So, the song “Into the Smoke” – on one level it’s about a protagonist who goes down into a cave, searching for something valuable, but is possessed by a monster made of psychedelic smoke that permeates him and enslaves him, sending him on a bad trip that lasts forever. On another level, it could be a song about drug addiction. But more archetypally, it’s a song about the feeling of being powerless, driven by forces beyond your control into a mental underworld. It’s opening the door to the unconscious part of the psyche and getting consumed by the shadow. The Twilight Zone was also a huge influence on both Steve and myself in writing these horror stories, or alternatively, private hells within the chamber of horrors, since a lot of Rod Serling’s stories deal with a character trait, usually a flaw, that becomes a real, physical phenomenon in the character’s life.

SC: I was also thinking along the lines of In the Mouth of Madness. As every song has its own individual theme and story, they all tie into the question, is it a dream or reality? There is a lot of ugliness in the world, and sometimes you don’t want to believe it and want to stay naive to the whole possibility. However, you read the news and papers, and some of these stories really happen.

You seem to be trying a lot of new things vocally in particular here. Tell me about changing your voice to fit a certain part in a given song. What makes you feel like “Luxcrusher” needs a different approach than “The Virgin?”

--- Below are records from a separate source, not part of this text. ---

Relaxed structures: P4/mmm FePt(100) on Fd-3m LaRh2(110)

4 cells of FePt(100) on 1 of LaRh2(110), with [010] along [1-10]; the film is strained by +2.8% and −1.1% in the plane and −0.9% along its normal. The learned potential PET-MAD placed the film on the substrate, for up to three pairs of terminations. DFT then relaxed up to 6 Å on each side of the interface, with the rest of the substrate held and the rest of the film rigid, and the same atoms of each slab alone.

The interface (20 Fe, 10 La, 20 Pt and 20 Rh atoms), relaxed in r2SCAN+rVV10:
70
Lattice="5.3938 0 0 0 7.628 0 0 0 40.32" pbc="T T F"
La 5.385 2.224 7.377
La 2.693 7.329 7.405
Rh 1.357 4.763 7.611
Rh 4.052 4.763 7.607
Rh 2.704 2.838 8.745
Rh 0.003 6.692 8.744
Rh 1.35 0.953 10.046
Rh 4.048 0.952 10.051
La 0.002 3.803 10.218
La 2.697 5.726 10.22
Rh 0.003 6.696 11.446
Rh 2.699 2.834 11.45
La 2.697 0 12.82
La 0 1.907 12.82
Rh 1.348 4.768 12.82
Rh 4.045 4.768 12.82
Rh 2.697 2.861 14.169
Rh 0 6.675 14.169
Rh 1.348 0.954 15.549
Rh 4.045 0.953 15.549
La 5.393 3.794 15.507
La 2.696 5.736 15.502
Rh 2.698 2.866 16.838
Rh 0.002 6.668 16.838
Rh 1.35 4.767 18.212
Rh 4.047 4.768 18.211
La 0.003 2.135 18.406
La 2.7 7.404 18.394
Rh 2.701 2.762 19.513
Rh 0.003 6.776 19.514
Fe 1.356 4.766 20.751
Fe 4.055 4.765 20.751
Fe 1.357 0.948 21.039
Fe 4.052 0.948 21.039
Pt 0.009 2.917 22.063
Pt 2.706 6.615 22.062
Pt 2.706 2.906 22.161
Pt 0.009 6.62 22.163
Fe 1.358 0.953 23.518
Fe 4.055 0.953 23.518
Fe 1.359 4.765 23.538
Fe 4.054 4.765 23.538
Pt 0.01 2.86 24.832
Pt 2.707 6.675 24.831
Pt 2.707 2.857 24.86
Pt 0.01 6.673 24.859
Fe 1.359 0.952 26.185
Fe 4.055 0.952 26.185
Fe 1.359 4.766 26.185
Fe 4.055 4.766 26.185
Pt 0.01 2.859 27.536
Pt 2.707 2.859 27.536
Pt 0.01 6.673 27.536
Pt 2.707 6.673 27.536
Fe 1.359 0.952 28.887
Fe 4.055 0.952 28.887
Fe 1.359 4.766 28.887
Fe 4.055 4.766 28.887
Pt 0.01 2.859 30.237
Pt 2.707 2.859 30.237
Pt 0.01 6.673 30.237
Pt 2.707 6.673 30.237
Fe 1.359 0.952 31.588
Fe 4.055 0.952 31.588
Fe 1.359 4.766 31.588
Fe 4.055 4.766 31.588
Pt 0.01 2.859 32.939
Pt 2.707 2.859 32.939
Pt 0.01 6.673 32.939
Pt 2.707 6.673 32.939

The strained slab of P4/mmm FePt(100) alone (20 Fe and 20 Pt atoms), relaxed in r2SCAN+rVV10:
40
Lattice="5.3938 0 0 0 7.628 0 0 0 25.6" pbc="T T F"
Fe 1.367 0.964 6.994
Fe 4.063 0.964 6.994
Fe 1.367 4.778 6.994
Fe 4.063 4.778 6.994
Pt 0.018 2.871 8.018
Pt 2.715 2.871 8.018
Pt 0.018 6.685 8.018
Pt 2.715 6.685 8.018
Fe 1.367 0.964 9.444
Fe 4.064 0.964 9.444
Fe 1.367 4.778 9.444
Fe 4.064 4.778 9.444
Pt 0.019 2.871 10.776
Pt 2.716 2.871 10.776
Pt 0.019 6.685 10.776
Pt 2.716 6.685 10.776
Fe 1.368 0.964 12.125
Fe 4.065 0.964 12.125
Fe 1.368 4.778 12.125
Fe 4.065 4.778 12.125
Pt 0.02 2.871 13.475
Pt 2.717 2.871 13.475
Pt 0.02 6.685 13.475
Pt 2.717 6.685 13.475
Fe 1.368 0.964 14.826
Fe 4.065 0.964 14.826
Fe 1.368 4.778 14.826
Fe 4.065 4.778 14.826
Pt 0.02 2.871 16.177
Pt 2.717 2.871 16.177
Pt 0.02 6.685 16.177
Pt 2.717 6.685 16.177
Fe 1.368 0.964 17.527
Fe 4.065 0.964 17.527
Fe 1.368 4.778 17.527
Fe 4.065 4.778 17.527
Pt 0.02 2.871 18.878
Pt 2.717 2.871 18.878
Pt 0.02 6.685 18.878
Pt 2.717 6.685 18.878

The interface (20 Fe, 10 La, 20 Pt and 20 Rh atoms), relaxed in r2SCAN+rVV10:
70
Lattice="5.3938 0 0 0 7.628 0 0 0 40.32" pbc="T T F"
La 5.385 2.224 7.333
La 2.693 7.329 7.361
Rh 1.357 4.763 7.567
Rh 4.052 4.763 7.563
Rh 2.704 2.838 8.701
Rh 0.003 6.692 8.7
Rh 1.35 0.953 10.002
Rh 4.048 0.952 10.007
La 0.002 3.803 10.174
La 2.697 5.726 10.177
Rh 2.699 2.834 11.407
Rh 0.003 6.696 11.403
La 2.697 0 12.776
La 0 1.907 12.776
Rh 1.348 4.768 12.776
Rh 4.045 4.768 12.776
Rh 2.697 2.861 14.125
Rh 0 6.675 14.125
Rh 1.348 0.954 15.493
Rh 4.045 0.956 15.493
La 0.001 3.787 15.47
La 2.697 5.751 15.468
Rh 2.694 2.825 16.805
Rh 5.392 6.714 16.805
Rh 1.345 4.771 18.125
Rh 4.041 4.771 18.125
La 5.389 2.157 18.401
La 2.692 7.387 18.397
Rh 2.693 2.85 19.441
Rh 5.39 6.689 19.441
Pt 1.344 4.769 20.834
Pt 4.04 4.769 20.834
Pt 1.344 0.955 20.869
Pt 4.041 0.955 20.869
Fe 2.692 2.876 22.152
Fe 5.39 2.878 22.169
Fe 2.693 6.66 22.169
Fe 5.389 6.662 22.152
Pt 1.344 4.769 23.532
Pt 4.041 4.769 23.532
Pt 1.344 0.955 23.553
Pt 4.041 0.955 23.553
Fe 2.692 2.864 24.895
Fe 5.389 2.863 24.9
Fe 2.692 6.675 24.9
Fe 5.389 6.674 24.895
Pt 1.344 0.955 26.225
Pt 4.041 0.955 26.225
Pt 1.344 4.769 26.225
Pt 4.041 4.769 26.225
Fe 2.692 2.862 27.576
Fe 5.389 2.862 27.576
Fe 2.692 6.676 27.576
Fe 5.389 6.676 27.576
Pt 1.344 0.955 28.927
Pt 4.041 0.955 28.927
Pt 1.344 4.769 28.927
Pt 4.041 4.769 28.927
Fe 2.692 2.862 30.278
Fe 5.389 2.862 30.278
Fe 2.692 6.676 30.278
Fe 5.389 6.676 30.278
Pt 1.344 0.955 31.628
Pt 4.041 0.955 31.628
Pt 1.344 4.769 31.628
Pt 4.041 4.769 31.628
Fe 2.692 2.862 32.979
Fe 5.389 2.862 32.979
Fe 2.692 6.676 32.979
Fe 5.389 6.676 32.979

The strained slab of P4/mmm FePt(100) alone (20 Fe and 20 Pt atoms), relaxed in r2SCAN+rVV10:
40
Lattice="5.3938 0 0 0 7.628 0 0 0 25.6" pbc="T T F"
Pt 1.342 0.953 6.806
Pt 4.039 0.953 6.806
Pt 1.342 4.767 6.806
Pt 4.039 4.767 6.806
Fe 2.691 2.86 8.055
Fe 5.388 2.86 8.055
Fe 2.691 6.674 8.055
Fe 5.388 6.674 8.055
Pt 1.343 0.953 9.458
Pt 4.04 0.953 9.458
Pt 1.343 4.767 9.458
Pt 4.04 4.767 9.458
Fe 2.691 2.86 10.82
Fe 5.388 2.86 10.82
Fe 2.691 6.674 10.82
Fe 5.388 6.674 10.82
Pt 1.343 0.953 12.125
Pt 4.04 0.953 12.125
Pt 1.343 4.767 12.125
Pt 4.04 4.767 12.125
Fe 2.692 2.86 13.475
Fe 5.389 2.86 13.475
Fe 2.692 6.674 13.475
Fe 5.389 6.674 13.475
Pt 1.343 0.953 14.826
Pt 4.04 0.953 14.826
Pt 1.343 4.767 14.826
Pt 4.04 4.767 14.826
Fe 2.692 2.86 16.177
Fe 5.389 2.86 16.177
Fe 2.692 6.674 16.177
Fe 5.389 6.674 16.177
Pt 1.343 0.953 17.527
Pt 4.04 0.953 17.527
Pt 1.343 4.767 17.527
Pt 4.04 4.767 17.527
Fe 2.692 2.86 18.878
Fe 5.389 2.86 18.878
Fe 2.692 6.674 18.878
Fe 5.389 6.674 18.878

The interface (20 Fe, 10 La, 20 Pt and 20 Rh atoms), relaxed in r2SCAN+rVV10:
70
Lattice="5.3938 0 0 0 7.628 0 0 0 40.32" pbc="T T F"
Rh 2.714 3.082 6.86
La 0.003 3.451 7.526
La 2.698 5.859 7.834
Rh 1.352 0.948 8.101
Rh 4.048 0.943 8.102
Rh 0.004 6.635 9.232
Rh 2.7 2.842 9.376
La 5.389 1.975 10.615
Rh 1.335 4.753 10.552
Rh 4.056 4.758 10.552
La 2.693 7.601 10.673
Rh 2.697 2.889 12.014
Rh 0 6.656 11.956
Rh 1.348 0.953 13.324
Rh 4.045 0.953 13.324
La 0 3.814 13.324
La 2.697 5.721 13.324
Rh 2.696 2.845 14.703
Rh 5.393 6.647 14.668
La 5.391 1.959 15.961
La 2.694 7.566 16.003
Rh 1.348 4.767 16.086
Rh 4.04 4.769 16.085
Rh 2.694 2.873 17.338
Rh 5.392 6.713 17.331
Rh 1.315 0.991 18.62
Rh 4.072 0.99 18.619
La 5.39 3.648 18.892
La 2.692 6.182 19.11
Rh 2.696 2.868 19.959
Pt 1.339 0.887 21.273
Pt 4.046 0.881 21.272
Pt 1.347 4.724 21.367
Pt 4.039 4.731 21.366
Fe 2.698 2.784 22.623
Fe 5.384 2.789 22.645
Fe 2.689 6.663 22.644
Fe 5.39 6.666 22.573
Pt 1.339 0.896 23.996
Pt 4.044 0.892 23.996
Pt 1.338 4.752 24.039
Pt 4.044 4.755 24.039
Fe 2.692 2.818 25.358
Fe 5.387 2.822 25.368
Fe 2.691 6.643 25.389
Fe 5.389 6.643 25.401
Pt 1.343 0.918 26.701
Pt 4.04 0.918 26.701
Pt 1.343 4.732 26.701
Pt 4.04 4.732 26.701
Fe 2.692 2.825 28.052
Fe 5.388 2.825 28.052
Fe 2.692 6.639 28.052
Fe 5.388 6.639 28.052
Pt 1.343 0.918 29.402
Pt 4.04 0.918 29.402
Pt 1.343 4.732 29.402
Pt 4.04 4.732 29.402
Fe 2.692 2.825 30.753
Fe 5.388 2.825 30.753
Fe 2.692 6.639 30.753
Fe 5.388 6.639 30.753
Pt 1.343 0.918 32.104
Pt 4.04 0.918 32.104
Pt 1.343 4.732 32.104
Pt 4.04 4.732 32.104
Fe 2.692 2.825 33.455
Fe 5.388 2.825 33.455
Fe 2.692 6.639 33.455
Fe 5.388 6.639 33.455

KK: In the case of “Luxcrusher,” I wrote that song, and really wanted to sing a significant part of the lyrics because of how personal they were. I’ve usually had one or two vocal parts on each recording, but I think that’s something I’m going to move away from. I feel like I’m at the point where I’m getting worse, whereas Steve gets better on every record. The lyrics are actually about being in a doom band and touring – when I’m talking about “midnight worship at the shrine” and my body being throttled every night, being ravaged by sound. But the lyrics also take a nihilistic turn because that’s how I was feeling at the time.

The placement of that song on the album was something that unconsciously worked really well with the concept, because the lyrics ended up recounting the subject matter of the first half of the record – talking about human sacrifice, or about being pulled into a haze. It was unintentional, but I think of it now as if “Luxcrusher” is the voice of the devil that was summoned in “The Virgin.” As far as the different approaches in general, I think the narrative structure of the songs sometimes lends itself to different voices in a variety of styles, as if they’re different characters or personas. Suzy does this on “The Virgin.” It was a Fleetwood Mac kind of attitude – we had three vocalists on this record, lending different styles where it was appropriate.

SC: Back to extensive touring throughout the years, I have become more comfortable and confident in my vocal ability. Which has allowed me to try and do different things. Vocal melodies have always been very important to us. Also, from the start of this band, we wanted to incorporate screaming and growling as I used to be in a death metal band and a heavier sludge band before this. Whatever vocal style the song requires, we want to be able to do it. No need to be tied down to one particular sound or style. That’s the beauty of writing music, no limitations… unless it is completely out of your capability.

I know it’s early, but where do you see Destroyer of Light going from here sound-wise?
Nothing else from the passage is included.